British (1830 - 1904)

Henry Grant Lloyd was born on 6 January 1830 at Chester, England. He was the  son of Lieutenant Henry Lloyd, Bengal Native Infantry, and his wife Charlotte, née Williams. His father retired to Van Diemen’s Land, Tasmania, in 1840 and bought land at New Norfolk, which he named Bryn Estyn after the family home in Wales. 
 
By 1846 Henry Grant Lloyd had travelled to Tasmania, where he became a divinity student at Christ’s College, Bishopsbourne, Tasmania, but in 1851 Bishop Nixon decided that he was not suitable to be ordinand. 
 
Between 1846-57 Lloyd sketched in Tasmania, and by 1858 was painting in New South Wales. He was influenced by Conrad Martens (British 1801 – 1878) and was probably one of his pupils. Lloyd painted sporadically in Martens’s style until the 1870s but could not subdue his own spontaneous vision. In artistic style and temperament he was perhaps closer to Samuel Elyard (Australian 1817-1910) than to the accomplished Martens. Lloyd may also have been influenced by John Skinner Prout (British 1805–1876).
 
Lloyd travelled and sketched widely in Australia, and then New Zealand. He was meticulous in giving each work a date and title; many even have compass directions. Lloyd spent time in New South Wales and Queensland until 1864, Tasmania from 1872-75 and New South Wales from 1875-80. 
 
He visited Britain in the 1870s, later returning to New Zealand and exhibiting Welsh sketches in Dunedin. He lived in  Dunedin from 1881-99 and was a member of the Otago Art Society. In 1881 he visited Auckland.
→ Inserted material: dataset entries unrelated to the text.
Calculated properties

crystal  space group  functional  remark  result  expt.
triclinic Sm₂Mo₄O₁₅  #2  DFT (r2SCAN)  -  atomic volume 15 A^3/atom  volume 15.40 Å³/atom (diffraction)
tetragonal K₂VPN₄  #82  DFT (r2SCAN)  -  hole effective mass in the ab plane 0.92 m₀; mh* (∥ c) 1.2 m₀  -
rhombohedral Pd₄In₃  #148  DFT (r2SCAN)  metallic, and in good metals electrons carry most of the heat  B/G 6.19; speed of longitudinal sound waves 3.80 km s⁻¹; transverse wave speed cT 1.38 km s⁻¹; average sound velocity 1.57 km s⁻¹; Debye temperature 182 K; minimum lattice thermal conductivity 0.55 W/mK  -
monoclinic SiAsS₃  #12  r2SCAN+rVV10  -  G 12.3 GPa; elastic modulus 31.5 GPa; Poisson ratio (ν) 0.27; density 2.97 g/cm^3; modulus of hydrostatic compression 17.4 GPa; universal anisotropy index (5G_V/GR + KV/KR − 6) 9.2  -
cubic HfCoRhZn  #216  DFT (r2SCAN)  -  bulk modulus 166 GPa  -
cubic SrCu₃Rh₄O₁₂  #204  r2SCAN+U  -  3d orbital population per Cu atom (occupied states) 9.2; band center ε_3d − EF of occupied Cu states -3.66 eV; 4d orbital population per Rh atom (occupied states) 7.0; band center ε_4d − EF of occupied Rh states -3.45 eV; 2p orbital population per O atom (occupied states) 4.9; band center ε_2p − EF of occupied O states -4.00 eV  -
monoclinic Sr₂MgZn₂  #15  DFT (r2SCAN)  -  bulk modulus 30 GPa  -
Ca2Rh5B4  Fmmm  DFT (r2SCAN)  -  mean Ca Bader volume 12.8 Å^3; mean Rh Bader volume 17.5 Å^3; mean B Bader volume 9.1 Å^3  -
Sc4Ga2O  P21/m  DFT (r2SCAN)  -  enthalpy of formation -1.3 eV/atom  -
tetragonal Ti₂Pt₂Cu₂ZnAl  #115  DFT (r2SCAN)  -  ωp 3.14 eV; r.m.s. Fermi speed 2.78 ×10⁵ m/s; resistivity–mean free path product (ρλ) 14.8 ×10⁻¹⁶ Ω m²; ωp,min 3.13 eV; ħω_p (max) 3.15 eV; ρλ product along the best axis 14.6 ×10⁻¹⁶ Ω m²  -
tetragonal Cr₃MnGa₂  #99  DFT (r2SCAN)  elastically unstable  density 6.96 g/cm^3  -
LaZn6Ga2  P4/mmm  DFT (r2SCAN)  -  enthalpy of formation -0.3 eV/atom  -
monoclinic Y₁₀Ta₄O₂₅  #6  DFT (r2SCAN)  -  energy offset between the first and second valence bands 0.00 eV  -
monoclinic Ag₂MgMnO₄  #10  r2SCAN+U  -  stiffness matrix element C46 -0.1 GPa  -
Sr2Zn(BO3)2  C2/m  DFT (r2SCAN)  -  magnitude of the Zn quadrupole coupling constant 19.3 MHz; highest nuclear quadrupole resonance frequency of zinc 5.71 MHz; EFG tensor eigenvalue Vzz for B 2.67 ×10²¹ V/m²; EFG asymmetry parameter η at the B site 0.09; magnitude of the B quadrupole coupling constant 2.62 MHz; highest nuclear quadrupole resonance frequency of boron 1.31 MHz  -
tetragonal C₁₆H₁₆BLiO₂₀  #82  r2SCAN+rVV10  -  1s orbital population per H atom (occupied states) 0.7; centroid of the occupied H 1s PDOS (E_VBM = 0) -4.61 eV; 2p orbital population per B atom (occupied states) 1.1; centroid of the occupied B 2p PDOS (E_VBM = 0) -7.36 eV; 2p orbital population per C atom (occupied states) 2.3; centroid of the occupied C 2p PDOS (E_VBM = 0) -5.39 eV  -
tetragonal NbV₂Mo  #123  DFT (r2SCAN)  -  unscreened Drude plasma energy 6.05 eV; unscreened plasma energy (minimum over polarisation directions) 5.04 eV; lowest volume plasmon energy Ep 11.02 eV; opaque-surface solar absorptance α_sol 33 %; fraction of daylight transmitted by a 10-nm-thick film 14 %; hyperbolic bandwidth 0.00 eV  -
monoclinic Cs₂TlMo₃F₁₂  #12  r2SCAN+U  -  Curie temperature TC 3.3 K; molecular-field ordering temperature 12 K; Curie–Weiss temperature -14 K; bandwidth of the spin-wave dispersion 3.3 meV  -
orthorhombic Ag₄In₃Sn  #25  DFT (r2SCAN)  -  Re εr at 633 nm wavelength -26; imaginary part of the dielectric constant at a wavelength of 633 nm 24  -
tetragonal Zr₄GaGe  #97  DFT (r2SCAN)  -  unscreened Drude plasma energy 3.65 eV; unscreened plasma energy (minimum over polarisation directions) 3.28 eV; lowest volume plasmon energy Ep 16.78 eV; opaque-surface solar absorptance α_sol 45 %; fraction of daylight transmitted by a 10-nm-thick film 27 %; hyperbolic bandwidth 0.00 eV  -
monoclinic Rb₅GaCl₆  #12  r2SCAN+rVV10  -  atomic volume 34 A^3/atom  -
tetragonal Sr₄Bi₂O  #107  hybrid DFT (HSE06)  -  theoretical VBM–CBM gap 1.4 eV  -
orthorhombic FePO₄  #61  r2SCAN+U shifted to the HSE06 gap  -  refractive index na at 589 nm 1.67; refractive index nb at 589 nm 1.68; refractive index along the c axis at 589 nm 1.66  FePO4 (heterosite, Pnma): refractive index 1.91 (at 589 nm, greatest principal value, natural mineral, may contain Mn), refractive index 1.86 (at 589 nm, least principal value, natural mineral, may contain Mn)
monoclinic ScGeTe₃  #11  r2SCAN+rVV10  -  orbital-resolved DOS at EF for Sc 3d (eV⁻¹ per Sc atom) 0.23; orbital-resolved DOS at EF for Ge 4s (eV⁻¹ per Ge atom) 0.28; orbital-resolved DOS at EF for Ge 4p (eV⁻¹ per Ge atom) 0.091; orbital-resolved DOS at EF for Te 5s (eV⁻¹ per Te atom) 0.011; orbital-resolved DOS at EF for Te 5p (eV⁻¹ per Te atom) 0.57  -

Watercolours produced during this time Looking down from a high point with Cheltenham Beach on the left, and Flagstaff Hill to the right, inscribed and dated Feb. 11th 1881 are held in the collection of the Alexander Turnbull Library.
 
In 1900 he returned to Tasmania, where he lived for 4 years until his death at New Norfolk on 31 May 1904.
 
Henry Grant Lloyd’s work is also held in the Fletcher Trust Collection
Some 1500 of Lloyd’s sketches are in the Mitchell and Dixson Libraries, Sydney, and a collection of his work is in the Allport Library and Museum of Fine Arts, Hobart.